This was one of the lineups of Korean football players in the Qatar World Cup. As you can see in the picture, those countries that mention players by last names must have had a difficult time calling their names. ????
There’s a Korean saying that 1 out of 5 people’s last name is Kim. Statistically, it can be correct! You probably have noticed that so many of the same last names, such as Lee, Park, and Choi, are widely used in Korea.
We have to understand a bit of Korean history.
The Period of the Three States (7th century)
Influenced by the culture of China, the royal family and noblemen started adapting last names.
Goryeo Dynasty (918 – 1392)
King Taejo Wang Geon, gave family clans and last names to the ruling classes. The last names were assigned by region.
Late Joseon Dynasty (1876 – 1909)
A lot of lower-class people bought last names and family clans with money from poor noblemen. They bought common last names to not get caught.
Modern Era (1909)
In 1909, the law that assigned last names to all citizens was implemented.

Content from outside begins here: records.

Machine-learning estimates for known or invented materials:

amorphous Ge28Sb37In10Te25 by ML-r2SCAN+rVV10 (remark: a learned potential made the glass) → energy of formation from the elements 0.0 eV/atom
amorphous Lu39Zr37Hf24 oxide by ML-r2SCAN+rVV10 (remark: a learned potential made the glass) → energy of formation from the elements -3.7 eV/atom
amorphous La60Y40 oxynitride with 30% N by ML-r2SCAN+rVV10 (remark: a learned potential made the glass) → energy of formation from the elements -3.0 eV/atom
Si₀.₉₆Ge₀.₀₄O₂ glass by ML-r2SCAN+rVV10 (remark: a learned potential made the glass) → energy of formation from the elements -2.9 eV/atom
Ti₀.₅₂Si₀.₁₇Zr₀.₁₅Nb₀.₁₆O₂.₀₈ glass by ML-r2SCAN+rVV10 (remark: a learned potential made the glass) → energy of formation from the elements -3.2 eV/atom
amorphous Fe81W9Ta10 by ML-r2SCAN (remark: a learned potential made the glass) → energy of formation from the elements 0.2 eV/atom
amorphous lanthanum aluminum indium oxide (Al/(La+Al+In) = 0.29, In/(La+Al+In) = 0.11) by ML-r2SCAN+rVV10 (remark: a learned potential made the glass) → energy of formation from the elements -3.4 eV/atom
Ti₀.₆₇Ge₀.₂₂Ta₀.₁₁O₂.₀₆ glass by ML-r2SCAN+rVV10 (remark: a learned potential made the glass) → energy of formation from the elements -2.9 eV/atom
P₀.₀₄Te₀.₄₂Se₀.₀₂S₀.₅₂ glass by ML-r2SCAN+rVV10 (remark: a learned potential made the glass) → energy of formation from the elements 0.1 eV/atom
Ge₀.₄₉Te₀.₃₆Se₀.₁₅ glass by ML-r2SCAN+rVV10 (remark: a learned potential made the glass) → energy of formation from the elements 0.0 eV/atom
Ba₀.₄₂Ti₀.₃₆Ge₀.₁₃Ga₀.₀₉O₁.₅₄ glass by ML-r2SCAN+rVV10 (remark: a learned potential made the glass) → energy of formation from the elements -3.0 eV/atom
amorphous Hf50Ta28Al15Sc7 oxide by ML-r2SCAN+rVV10 (remark: a learned potential made the glass) → energy of formation from the elements -3.5 eV/atom
amorphous Si52B21Al20P7 oxide by ML-r2SCAN+rVV10 (remark: a learned potential made the glass) → energy of formation from the elements -2.9 eV/atom
Fe₀.₅₅B₀.₃₂N₀.₁₃ glass by ML-r2SCAN (remark: a learned potential made the glass) → energy of formation from the elements 0.0 eV/atom
amorphous Zr52Ni48 by ML-r2SCAN (remark: a learned potential made the glass) → energy of formation from the elements -0.3 eV/atom
Pd₀.₅W₀.₃₉Ir₀.₁₁ glass by ML-r2SCAN (remark: a learned potential made the glass) → energy of formation from the elements 0.2 eV/atom
silicon-carbon-nitrogen-hydrogen glass (23 at.% Si, 21 at.% C, 18 at.% N and 38 at.% H, density 2.368 g/cm³) by ML-r2SCAN+rVV10 (remark: a learned potential made the glass) → energy of formation from the elements -0.3 eV/atom
amorphous Hf54Si19Zr15La12 oxide by ML-r2SCAN+rVV10 (remark: a learned potential made the glass) → energy of formation from the elements -3.6 eV/atom
amorphous Fe76Ge24 oxide by ML-r2SCAN+rVV10 (remark: a learned potential made the glass) → energy of formation from the elements -2.0 eV/atom
silicon titanium boron oxynitride glass (Ti/(Si+Ti+B) = 0.16, B/(Si+Ti+B) = 0.08, N/(N+O) = 0.2) by ML-r2SCAN+rVV10 (remark: a learned potential made the glass) → energy of formation from the elements -2.5 eV/atom
Ge₀.₄₁Si₀.₂₄Se₀.₃₅ glass by ML-r2SCAN+rVV10 (remark: a learned potential made the glass) → energy of formation from the elements -0.1 eV/atom
amorphous Ge17Si14Te69 by ML-r2SCAN+rVV10 (remark: a learned potential made the glass) → energy of formation from the elements 0.0 eV/atom
Fe₀.₂₃Al₀.₁₁Si₀.₆₁P₀.₀₅ glass by ML-r2SCAN (remark: a learned potential made the glass) → energy of formation from the elements 0.0 eV/atom
As₀.₂₃Te₀.₄₅Se₀.₀₄S₀.₂₈ glass by ML-r2SCAN+rVV10 (remark: a learned potential made the glass) → energy of formation from the elements 0.1 eV/atom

Everyone had to choose their last name.
1. Having a last name was a privilege of the ruling classes until the Joseon Dynasty period.
2. Lower-class people really wanted to have a last name.
3. In 1909, a year before the Japanese colonial era began, every Korean picked their last name regardless of their status.
4. It was because the Civil Registration Act was implemented and needed to check people’s identity and population.
1. The last name comes before the first name.
2. Names usually consist of three letters.
(But there are also names with two or four letters, or even longer.)
3. Children typically take their father’s last name.
(Some choose to take their mother’s last name these days.)
4. There’s no middle name.
5. No one really calls you only by your last name.